## [Task description]
Which terms in the text on contracts stand at the start of a line, are followed by a colon and are then explained? List all of them in order.

Reading text Start Marker

The term contract is defined under section 2(h) of the Indian Contract Act,
1872 as- “an agreement enforceable by law”.
The contract consists of two essential elements:
i) an agreement and
ii) its enforceability by law.
Contract = Accepted proposal/Agreement + Enforceability by law
Offer: An offer is a proposal by one party to another, indicating a willingness to
enter into a contract under specific terms. It must be communicated to the offeree
and demonstrate an intention to be bound by those terms upon acceptance.
Acceptance: Acceptance is the unconditional agreement to the terms of the offer.
It must be communicated to the offeror in the manner specified (or implied) by
the offer and must mirror the terms of the offer.
Legal Relationship: A contract creates a legal relationship between the parties
involved. This means that the parties intend to be legally bound by the terms of
the contract and can enforce those terms through legal action if necessary.
Capacity: Capacity refers to the legal ability of parties to enter into a contract.

Reading text End Marker
Recorded information Start Marker

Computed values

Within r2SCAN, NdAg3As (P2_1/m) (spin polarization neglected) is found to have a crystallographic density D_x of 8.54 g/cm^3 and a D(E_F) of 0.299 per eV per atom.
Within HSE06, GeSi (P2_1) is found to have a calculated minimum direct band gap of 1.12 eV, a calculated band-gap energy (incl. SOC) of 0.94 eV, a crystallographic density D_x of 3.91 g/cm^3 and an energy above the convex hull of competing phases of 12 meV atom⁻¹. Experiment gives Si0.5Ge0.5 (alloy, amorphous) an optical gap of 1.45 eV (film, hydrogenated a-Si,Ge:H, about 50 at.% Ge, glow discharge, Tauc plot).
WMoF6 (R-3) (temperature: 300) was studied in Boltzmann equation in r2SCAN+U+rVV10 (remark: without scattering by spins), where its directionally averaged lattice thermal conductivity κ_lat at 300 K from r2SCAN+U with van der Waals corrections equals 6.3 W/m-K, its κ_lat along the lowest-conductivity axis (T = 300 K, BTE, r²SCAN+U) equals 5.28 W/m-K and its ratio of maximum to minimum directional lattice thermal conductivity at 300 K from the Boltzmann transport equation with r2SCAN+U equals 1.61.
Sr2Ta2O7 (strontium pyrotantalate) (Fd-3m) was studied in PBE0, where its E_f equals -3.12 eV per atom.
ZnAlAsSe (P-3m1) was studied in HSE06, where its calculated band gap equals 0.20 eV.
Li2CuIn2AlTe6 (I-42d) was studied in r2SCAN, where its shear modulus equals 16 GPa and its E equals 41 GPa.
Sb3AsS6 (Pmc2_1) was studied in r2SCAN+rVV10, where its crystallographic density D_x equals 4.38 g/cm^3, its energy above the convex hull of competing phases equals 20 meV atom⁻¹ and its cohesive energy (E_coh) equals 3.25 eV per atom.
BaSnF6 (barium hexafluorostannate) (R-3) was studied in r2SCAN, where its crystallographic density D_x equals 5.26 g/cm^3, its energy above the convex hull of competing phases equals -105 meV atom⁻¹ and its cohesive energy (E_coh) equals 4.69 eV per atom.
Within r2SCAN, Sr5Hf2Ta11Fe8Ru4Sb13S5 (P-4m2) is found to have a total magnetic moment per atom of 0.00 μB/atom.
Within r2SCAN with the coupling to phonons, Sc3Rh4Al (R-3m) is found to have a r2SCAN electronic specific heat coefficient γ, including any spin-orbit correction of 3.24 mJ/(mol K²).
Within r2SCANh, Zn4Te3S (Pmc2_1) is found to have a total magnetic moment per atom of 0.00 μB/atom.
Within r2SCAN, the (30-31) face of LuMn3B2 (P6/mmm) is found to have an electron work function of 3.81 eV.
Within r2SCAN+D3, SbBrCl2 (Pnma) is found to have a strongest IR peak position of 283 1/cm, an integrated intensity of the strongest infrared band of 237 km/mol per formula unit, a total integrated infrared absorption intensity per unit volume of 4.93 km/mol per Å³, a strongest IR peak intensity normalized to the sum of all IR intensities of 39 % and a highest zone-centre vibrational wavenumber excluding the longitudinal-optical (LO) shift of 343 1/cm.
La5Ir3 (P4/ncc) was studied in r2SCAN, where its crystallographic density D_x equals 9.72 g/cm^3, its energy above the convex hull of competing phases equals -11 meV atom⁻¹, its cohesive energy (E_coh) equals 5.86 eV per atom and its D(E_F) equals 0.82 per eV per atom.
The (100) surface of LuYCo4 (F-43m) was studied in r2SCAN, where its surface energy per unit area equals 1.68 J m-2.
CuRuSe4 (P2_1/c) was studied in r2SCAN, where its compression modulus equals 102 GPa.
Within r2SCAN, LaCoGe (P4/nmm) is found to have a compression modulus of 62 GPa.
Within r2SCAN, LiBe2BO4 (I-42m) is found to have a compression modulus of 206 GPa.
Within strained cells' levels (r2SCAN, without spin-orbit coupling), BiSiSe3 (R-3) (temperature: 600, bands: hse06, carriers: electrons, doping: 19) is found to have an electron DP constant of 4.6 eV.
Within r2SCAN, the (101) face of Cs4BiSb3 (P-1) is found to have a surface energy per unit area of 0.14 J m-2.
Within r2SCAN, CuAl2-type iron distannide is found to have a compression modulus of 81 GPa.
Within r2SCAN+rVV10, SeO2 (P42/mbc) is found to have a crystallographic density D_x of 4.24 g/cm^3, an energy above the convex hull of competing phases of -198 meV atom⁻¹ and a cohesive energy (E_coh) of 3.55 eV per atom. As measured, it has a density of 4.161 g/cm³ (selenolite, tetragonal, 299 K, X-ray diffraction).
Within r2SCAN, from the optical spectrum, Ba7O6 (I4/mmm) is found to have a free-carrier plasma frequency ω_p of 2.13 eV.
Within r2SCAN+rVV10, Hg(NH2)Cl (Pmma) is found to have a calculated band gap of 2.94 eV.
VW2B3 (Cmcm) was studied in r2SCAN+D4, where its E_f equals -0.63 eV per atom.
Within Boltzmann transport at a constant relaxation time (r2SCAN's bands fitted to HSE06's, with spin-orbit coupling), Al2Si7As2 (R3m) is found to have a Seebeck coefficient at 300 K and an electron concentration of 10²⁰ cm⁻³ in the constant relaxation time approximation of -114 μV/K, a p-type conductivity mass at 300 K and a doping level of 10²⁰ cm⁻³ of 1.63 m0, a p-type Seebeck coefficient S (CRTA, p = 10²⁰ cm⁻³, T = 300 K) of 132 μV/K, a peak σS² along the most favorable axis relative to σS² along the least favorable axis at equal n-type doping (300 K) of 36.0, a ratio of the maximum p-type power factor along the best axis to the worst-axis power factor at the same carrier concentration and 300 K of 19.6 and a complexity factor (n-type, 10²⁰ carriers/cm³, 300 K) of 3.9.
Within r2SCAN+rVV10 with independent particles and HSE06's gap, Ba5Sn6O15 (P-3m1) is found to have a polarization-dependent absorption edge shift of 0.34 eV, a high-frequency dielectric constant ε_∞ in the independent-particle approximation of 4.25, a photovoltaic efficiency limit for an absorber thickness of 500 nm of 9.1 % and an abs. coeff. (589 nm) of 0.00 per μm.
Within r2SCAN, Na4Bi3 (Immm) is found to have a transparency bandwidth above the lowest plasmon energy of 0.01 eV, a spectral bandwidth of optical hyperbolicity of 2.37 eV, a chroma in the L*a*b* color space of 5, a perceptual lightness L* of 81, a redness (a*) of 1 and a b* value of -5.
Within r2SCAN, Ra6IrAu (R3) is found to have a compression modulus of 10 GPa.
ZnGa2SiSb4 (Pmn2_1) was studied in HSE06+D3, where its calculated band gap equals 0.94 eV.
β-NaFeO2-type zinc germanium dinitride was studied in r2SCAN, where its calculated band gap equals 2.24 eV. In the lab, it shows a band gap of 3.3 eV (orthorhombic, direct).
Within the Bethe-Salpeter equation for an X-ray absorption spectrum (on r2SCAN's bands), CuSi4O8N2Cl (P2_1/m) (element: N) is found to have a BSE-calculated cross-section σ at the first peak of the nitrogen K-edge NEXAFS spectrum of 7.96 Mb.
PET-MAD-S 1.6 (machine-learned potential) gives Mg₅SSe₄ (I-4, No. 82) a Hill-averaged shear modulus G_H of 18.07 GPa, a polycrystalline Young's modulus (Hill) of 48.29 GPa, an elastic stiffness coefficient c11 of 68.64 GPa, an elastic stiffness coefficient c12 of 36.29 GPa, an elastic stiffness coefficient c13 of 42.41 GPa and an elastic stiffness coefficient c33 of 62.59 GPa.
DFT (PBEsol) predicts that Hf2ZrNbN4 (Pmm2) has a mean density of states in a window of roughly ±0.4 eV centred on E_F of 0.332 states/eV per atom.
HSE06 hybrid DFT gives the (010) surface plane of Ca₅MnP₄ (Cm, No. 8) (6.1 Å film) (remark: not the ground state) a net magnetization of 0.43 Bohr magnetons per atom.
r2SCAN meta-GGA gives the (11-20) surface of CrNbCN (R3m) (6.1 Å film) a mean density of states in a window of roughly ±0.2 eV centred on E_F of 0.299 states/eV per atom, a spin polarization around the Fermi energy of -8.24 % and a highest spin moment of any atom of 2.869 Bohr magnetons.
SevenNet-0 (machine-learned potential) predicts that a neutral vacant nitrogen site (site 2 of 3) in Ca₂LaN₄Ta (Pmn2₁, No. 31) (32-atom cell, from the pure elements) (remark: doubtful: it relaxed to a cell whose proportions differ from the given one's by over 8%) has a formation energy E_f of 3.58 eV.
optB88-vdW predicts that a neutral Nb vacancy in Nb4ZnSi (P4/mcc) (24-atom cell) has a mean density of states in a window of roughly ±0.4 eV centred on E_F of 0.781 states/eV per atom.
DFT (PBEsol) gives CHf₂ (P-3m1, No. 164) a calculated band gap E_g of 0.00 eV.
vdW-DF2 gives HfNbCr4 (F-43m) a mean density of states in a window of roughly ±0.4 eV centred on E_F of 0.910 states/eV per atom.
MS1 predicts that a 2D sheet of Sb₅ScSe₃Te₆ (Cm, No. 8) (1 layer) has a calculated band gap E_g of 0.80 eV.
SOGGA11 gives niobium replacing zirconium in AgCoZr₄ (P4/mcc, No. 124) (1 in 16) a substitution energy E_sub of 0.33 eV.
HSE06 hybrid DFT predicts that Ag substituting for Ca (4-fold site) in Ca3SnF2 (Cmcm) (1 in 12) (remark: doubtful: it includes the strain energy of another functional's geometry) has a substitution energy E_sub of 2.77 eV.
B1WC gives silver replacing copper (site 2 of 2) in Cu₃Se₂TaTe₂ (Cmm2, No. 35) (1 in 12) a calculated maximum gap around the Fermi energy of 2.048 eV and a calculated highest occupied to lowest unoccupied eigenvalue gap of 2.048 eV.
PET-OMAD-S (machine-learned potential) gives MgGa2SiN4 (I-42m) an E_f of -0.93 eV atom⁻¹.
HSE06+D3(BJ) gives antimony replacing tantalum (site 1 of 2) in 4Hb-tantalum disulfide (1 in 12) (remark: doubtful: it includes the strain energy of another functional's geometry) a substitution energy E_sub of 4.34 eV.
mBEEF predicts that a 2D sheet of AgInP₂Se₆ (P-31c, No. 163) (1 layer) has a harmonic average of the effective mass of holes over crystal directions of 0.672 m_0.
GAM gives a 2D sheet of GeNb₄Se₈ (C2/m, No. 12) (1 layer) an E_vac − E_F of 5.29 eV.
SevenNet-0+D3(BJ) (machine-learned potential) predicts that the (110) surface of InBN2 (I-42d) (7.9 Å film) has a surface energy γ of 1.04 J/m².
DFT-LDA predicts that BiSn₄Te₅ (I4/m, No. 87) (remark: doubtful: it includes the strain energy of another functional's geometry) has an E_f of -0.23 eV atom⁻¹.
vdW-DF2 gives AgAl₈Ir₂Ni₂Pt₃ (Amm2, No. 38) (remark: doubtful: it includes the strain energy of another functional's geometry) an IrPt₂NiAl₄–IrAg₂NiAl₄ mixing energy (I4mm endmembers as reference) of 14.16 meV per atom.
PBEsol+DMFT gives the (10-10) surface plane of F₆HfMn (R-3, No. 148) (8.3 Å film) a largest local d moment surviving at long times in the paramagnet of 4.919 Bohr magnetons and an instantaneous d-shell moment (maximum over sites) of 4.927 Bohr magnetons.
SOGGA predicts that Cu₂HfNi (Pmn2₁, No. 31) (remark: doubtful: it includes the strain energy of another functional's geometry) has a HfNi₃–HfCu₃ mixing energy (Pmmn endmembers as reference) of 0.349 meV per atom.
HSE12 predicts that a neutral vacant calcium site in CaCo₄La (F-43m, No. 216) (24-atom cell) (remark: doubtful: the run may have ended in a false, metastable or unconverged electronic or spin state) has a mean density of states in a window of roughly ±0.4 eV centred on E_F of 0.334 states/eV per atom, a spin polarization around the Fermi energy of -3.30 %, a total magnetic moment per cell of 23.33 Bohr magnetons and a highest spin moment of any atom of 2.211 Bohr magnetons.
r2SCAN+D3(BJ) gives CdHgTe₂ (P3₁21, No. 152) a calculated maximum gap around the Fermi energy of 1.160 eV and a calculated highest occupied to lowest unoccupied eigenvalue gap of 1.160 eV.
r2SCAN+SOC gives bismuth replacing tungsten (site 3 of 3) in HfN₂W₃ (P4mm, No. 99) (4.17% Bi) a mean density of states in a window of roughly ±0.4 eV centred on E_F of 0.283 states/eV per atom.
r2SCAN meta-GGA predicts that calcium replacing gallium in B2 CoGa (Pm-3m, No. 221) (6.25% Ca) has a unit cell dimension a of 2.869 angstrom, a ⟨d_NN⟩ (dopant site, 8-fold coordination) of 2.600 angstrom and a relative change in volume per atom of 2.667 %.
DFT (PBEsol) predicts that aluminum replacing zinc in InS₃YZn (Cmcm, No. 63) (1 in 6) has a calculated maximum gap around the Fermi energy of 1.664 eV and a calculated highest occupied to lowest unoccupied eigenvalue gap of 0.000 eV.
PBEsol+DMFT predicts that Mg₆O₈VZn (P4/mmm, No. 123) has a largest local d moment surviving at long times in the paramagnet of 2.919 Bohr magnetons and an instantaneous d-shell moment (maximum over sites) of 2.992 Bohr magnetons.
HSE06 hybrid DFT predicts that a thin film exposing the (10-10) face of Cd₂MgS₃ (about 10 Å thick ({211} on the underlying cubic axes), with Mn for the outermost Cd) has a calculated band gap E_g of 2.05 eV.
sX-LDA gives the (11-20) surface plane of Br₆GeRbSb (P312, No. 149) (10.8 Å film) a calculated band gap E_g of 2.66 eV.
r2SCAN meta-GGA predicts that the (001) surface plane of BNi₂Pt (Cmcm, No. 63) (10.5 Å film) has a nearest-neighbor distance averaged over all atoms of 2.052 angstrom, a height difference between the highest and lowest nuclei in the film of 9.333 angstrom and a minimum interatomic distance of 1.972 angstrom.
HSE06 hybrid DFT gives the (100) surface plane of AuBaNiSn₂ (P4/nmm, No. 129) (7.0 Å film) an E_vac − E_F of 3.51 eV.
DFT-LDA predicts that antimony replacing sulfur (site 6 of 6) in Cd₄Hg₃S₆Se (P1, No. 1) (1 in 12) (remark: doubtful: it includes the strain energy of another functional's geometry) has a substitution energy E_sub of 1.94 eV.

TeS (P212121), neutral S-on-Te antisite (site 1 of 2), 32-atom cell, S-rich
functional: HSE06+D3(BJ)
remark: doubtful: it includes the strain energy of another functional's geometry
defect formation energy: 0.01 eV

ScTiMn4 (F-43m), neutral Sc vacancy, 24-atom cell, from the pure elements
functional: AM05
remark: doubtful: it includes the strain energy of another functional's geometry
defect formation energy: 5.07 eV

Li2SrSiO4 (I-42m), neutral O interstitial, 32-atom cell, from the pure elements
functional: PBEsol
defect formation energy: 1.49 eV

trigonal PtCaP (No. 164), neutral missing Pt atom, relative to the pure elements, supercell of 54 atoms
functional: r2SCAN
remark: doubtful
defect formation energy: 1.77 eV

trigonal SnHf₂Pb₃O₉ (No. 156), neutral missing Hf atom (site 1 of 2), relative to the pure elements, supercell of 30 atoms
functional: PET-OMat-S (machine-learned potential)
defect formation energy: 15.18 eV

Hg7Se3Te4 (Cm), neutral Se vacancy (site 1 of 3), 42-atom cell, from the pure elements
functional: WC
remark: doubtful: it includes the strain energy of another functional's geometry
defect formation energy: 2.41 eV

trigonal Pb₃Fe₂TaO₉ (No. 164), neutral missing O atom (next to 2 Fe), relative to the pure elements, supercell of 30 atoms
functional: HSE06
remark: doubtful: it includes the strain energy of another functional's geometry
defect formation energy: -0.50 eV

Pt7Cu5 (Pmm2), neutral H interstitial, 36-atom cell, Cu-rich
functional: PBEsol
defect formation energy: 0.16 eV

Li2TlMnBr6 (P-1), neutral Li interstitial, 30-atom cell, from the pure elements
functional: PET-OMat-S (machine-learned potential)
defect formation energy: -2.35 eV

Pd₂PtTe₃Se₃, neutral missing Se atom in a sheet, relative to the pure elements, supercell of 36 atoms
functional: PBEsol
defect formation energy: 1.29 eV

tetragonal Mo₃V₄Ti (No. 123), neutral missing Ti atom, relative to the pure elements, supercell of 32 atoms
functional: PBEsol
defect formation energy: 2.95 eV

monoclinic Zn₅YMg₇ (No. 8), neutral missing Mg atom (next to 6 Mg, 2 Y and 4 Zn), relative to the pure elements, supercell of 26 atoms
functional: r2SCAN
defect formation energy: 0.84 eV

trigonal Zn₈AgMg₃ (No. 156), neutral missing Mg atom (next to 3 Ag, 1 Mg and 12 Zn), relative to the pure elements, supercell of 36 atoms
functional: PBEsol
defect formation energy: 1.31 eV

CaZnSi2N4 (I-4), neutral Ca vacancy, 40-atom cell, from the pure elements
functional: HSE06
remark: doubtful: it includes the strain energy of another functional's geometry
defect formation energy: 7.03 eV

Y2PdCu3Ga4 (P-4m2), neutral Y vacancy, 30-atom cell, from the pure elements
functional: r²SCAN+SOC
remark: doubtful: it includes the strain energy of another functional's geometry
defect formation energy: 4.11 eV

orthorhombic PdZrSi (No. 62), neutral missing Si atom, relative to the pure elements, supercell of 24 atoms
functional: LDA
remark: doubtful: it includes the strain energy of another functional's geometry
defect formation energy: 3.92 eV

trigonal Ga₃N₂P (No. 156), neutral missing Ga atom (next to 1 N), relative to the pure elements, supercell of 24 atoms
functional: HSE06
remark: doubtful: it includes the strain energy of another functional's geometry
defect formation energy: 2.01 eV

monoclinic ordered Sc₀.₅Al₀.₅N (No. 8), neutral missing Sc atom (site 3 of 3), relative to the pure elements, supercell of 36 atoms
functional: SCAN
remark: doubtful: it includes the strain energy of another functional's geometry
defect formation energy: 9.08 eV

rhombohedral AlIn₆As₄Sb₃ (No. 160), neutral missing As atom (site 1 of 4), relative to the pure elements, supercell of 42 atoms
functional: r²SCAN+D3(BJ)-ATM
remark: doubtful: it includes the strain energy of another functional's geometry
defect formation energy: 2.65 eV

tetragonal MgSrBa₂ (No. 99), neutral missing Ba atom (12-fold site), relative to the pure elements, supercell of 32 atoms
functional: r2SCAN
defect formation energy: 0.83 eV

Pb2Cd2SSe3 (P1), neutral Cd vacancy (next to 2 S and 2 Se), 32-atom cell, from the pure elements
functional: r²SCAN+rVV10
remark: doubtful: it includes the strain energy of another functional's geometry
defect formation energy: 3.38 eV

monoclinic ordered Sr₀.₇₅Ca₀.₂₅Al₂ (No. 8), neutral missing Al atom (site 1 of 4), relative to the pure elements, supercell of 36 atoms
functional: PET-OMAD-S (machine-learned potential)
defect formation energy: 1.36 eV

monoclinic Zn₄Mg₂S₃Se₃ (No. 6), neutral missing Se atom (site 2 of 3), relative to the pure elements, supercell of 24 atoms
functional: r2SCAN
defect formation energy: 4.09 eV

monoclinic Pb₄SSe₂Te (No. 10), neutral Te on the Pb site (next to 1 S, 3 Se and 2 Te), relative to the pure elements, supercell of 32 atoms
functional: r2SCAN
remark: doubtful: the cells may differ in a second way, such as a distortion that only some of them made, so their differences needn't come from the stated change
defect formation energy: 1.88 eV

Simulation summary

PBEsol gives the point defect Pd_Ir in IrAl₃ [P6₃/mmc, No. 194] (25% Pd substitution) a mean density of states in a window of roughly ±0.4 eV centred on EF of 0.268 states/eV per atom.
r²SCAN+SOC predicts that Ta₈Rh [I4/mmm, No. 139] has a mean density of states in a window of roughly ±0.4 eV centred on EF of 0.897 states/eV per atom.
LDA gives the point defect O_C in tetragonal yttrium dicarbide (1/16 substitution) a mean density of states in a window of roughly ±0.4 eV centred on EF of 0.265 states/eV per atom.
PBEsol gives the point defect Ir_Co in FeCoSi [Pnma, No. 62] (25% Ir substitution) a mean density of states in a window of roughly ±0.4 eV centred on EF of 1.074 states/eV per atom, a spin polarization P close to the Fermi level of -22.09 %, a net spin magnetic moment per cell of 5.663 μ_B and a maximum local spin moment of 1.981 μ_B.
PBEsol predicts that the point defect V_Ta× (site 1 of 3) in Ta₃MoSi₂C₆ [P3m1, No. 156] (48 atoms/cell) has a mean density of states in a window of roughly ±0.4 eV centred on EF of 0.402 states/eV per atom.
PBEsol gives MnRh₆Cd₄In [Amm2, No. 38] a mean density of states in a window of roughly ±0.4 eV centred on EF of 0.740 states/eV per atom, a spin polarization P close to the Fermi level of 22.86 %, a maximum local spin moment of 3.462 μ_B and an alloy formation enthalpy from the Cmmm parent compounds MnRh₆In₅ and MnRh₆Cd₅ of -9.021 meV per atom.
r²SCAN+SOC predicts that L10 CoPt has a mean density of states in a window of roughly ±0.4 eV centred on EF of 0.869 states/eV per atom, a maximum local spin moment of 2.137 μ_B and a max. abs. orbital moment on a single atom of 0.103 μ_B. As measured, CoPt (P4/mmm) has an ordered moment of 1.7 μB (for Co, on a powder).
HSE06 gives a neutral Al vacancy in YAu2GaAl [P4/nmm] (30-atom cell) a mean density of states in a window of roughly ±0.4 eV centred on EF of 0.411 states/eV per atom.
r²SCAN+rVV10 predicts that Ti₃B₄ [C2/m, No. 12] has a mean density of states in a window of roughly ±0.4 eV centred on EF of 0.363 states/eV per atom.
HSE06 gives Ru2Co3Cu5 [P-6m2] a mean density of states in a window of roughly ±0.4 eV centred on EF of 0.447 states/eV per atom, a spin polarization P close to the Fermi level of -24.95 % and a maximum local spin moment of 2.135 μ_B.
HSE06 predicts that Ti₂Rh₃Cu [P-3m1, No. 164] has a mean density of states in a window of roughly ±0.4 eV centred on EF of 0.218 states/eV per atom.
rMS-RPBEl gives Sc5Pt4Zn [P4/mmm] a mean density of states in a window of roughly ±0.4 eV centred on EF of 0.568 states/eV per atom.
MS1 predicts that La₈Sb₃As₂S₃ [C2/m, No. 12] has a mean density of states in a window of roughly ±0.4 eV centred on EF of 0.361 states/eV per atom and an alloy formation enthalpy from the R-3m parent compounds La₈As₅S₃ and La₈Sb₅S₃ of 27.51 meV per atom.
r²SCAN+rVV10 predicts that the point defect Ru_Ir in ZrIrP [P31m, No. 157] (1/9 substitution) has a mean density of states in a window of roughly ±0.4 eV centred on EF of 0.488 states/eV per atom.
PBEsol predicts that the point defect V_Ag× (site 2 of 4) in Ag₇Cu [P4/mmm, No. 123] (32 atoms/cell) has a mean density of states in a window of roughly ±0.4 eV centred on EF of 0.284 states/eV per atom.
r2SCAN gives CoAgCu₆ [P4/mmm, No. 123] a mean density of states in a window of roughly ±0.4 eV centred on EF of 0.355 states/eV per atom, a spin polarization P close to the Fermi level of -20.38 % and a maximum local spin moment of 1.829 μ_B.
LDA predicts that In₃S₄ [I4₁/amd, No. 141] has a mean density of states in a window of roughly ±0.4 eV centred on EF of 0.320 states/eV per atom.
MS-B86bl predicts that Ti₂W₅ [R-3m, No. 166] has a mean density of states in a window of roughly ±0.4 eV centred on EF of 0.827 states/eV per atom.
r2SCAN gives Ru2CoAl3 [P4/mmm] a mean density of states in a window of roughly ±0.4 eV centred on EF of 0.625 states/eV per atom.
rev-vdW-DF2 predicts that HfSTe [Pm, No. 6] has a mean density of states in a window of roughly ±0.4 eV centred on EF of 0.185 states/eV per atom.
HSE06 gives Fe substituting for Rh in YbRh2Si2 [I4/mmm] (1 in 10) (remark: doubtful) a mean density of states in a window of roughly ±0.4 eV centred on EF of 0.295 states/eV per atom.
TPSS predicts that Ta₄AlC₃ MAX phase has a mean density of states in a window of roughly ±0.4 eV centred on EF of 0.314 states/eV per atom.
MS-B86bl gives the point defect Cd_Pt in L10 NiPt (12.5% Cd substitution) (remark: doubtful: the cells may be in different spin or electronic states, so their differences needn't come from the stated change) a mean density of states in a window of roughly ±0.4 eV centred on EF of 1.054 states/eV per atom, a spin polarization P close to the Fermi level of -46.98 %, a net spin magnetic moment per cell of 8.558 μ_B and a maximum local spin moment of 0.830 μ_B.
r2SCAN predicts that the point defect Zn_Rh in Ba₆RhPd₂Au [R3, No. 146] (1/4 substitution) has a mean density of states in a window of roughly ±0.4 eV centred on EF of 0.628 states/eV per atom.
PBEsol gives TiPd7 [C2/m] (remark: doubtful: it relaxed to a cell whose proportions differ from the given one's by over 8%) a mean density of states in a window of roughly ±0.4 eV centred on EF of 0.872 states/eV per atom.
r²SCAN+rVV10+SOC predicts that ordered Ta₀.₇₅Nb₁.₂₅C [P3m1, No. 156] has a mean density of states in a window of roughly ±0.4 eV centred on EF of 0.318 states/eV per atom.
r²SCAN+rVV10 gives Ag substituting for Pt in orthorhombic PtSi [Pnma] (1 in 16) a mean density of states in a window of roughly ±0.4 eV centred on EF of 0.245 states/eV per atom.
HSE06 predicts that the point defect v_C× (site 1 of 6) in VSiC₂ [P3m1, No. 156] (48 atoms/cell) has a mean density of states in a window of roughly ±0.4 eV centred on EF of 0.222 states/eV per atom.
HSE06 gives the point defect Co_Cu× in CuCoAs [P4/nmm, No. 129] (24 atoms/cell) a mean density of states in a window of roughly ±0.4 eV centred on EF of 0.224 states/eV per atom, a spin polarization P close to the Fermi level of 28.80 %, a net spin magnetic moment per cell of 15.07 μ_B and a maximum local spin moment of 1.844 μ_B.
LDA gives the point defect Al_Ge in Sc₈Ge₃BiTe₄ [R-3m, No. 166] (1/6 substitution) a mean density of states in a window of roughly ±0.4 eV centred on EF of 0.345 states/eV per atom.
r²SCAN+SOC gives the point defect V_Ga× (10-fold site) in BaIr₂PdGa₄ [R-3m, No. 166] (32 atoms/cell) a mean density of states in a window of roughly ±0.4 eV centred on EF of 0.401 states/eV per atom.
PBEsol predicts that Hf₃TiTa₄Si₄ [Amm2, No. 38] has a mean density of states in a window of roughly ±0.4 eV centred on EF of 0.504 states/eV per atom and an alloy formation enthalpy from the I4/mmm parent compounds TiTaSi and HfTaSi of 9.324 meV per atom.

Recorded information End Marker

## [Reply to the task]
Offer, Acceptance, Legal Relationship, Capacity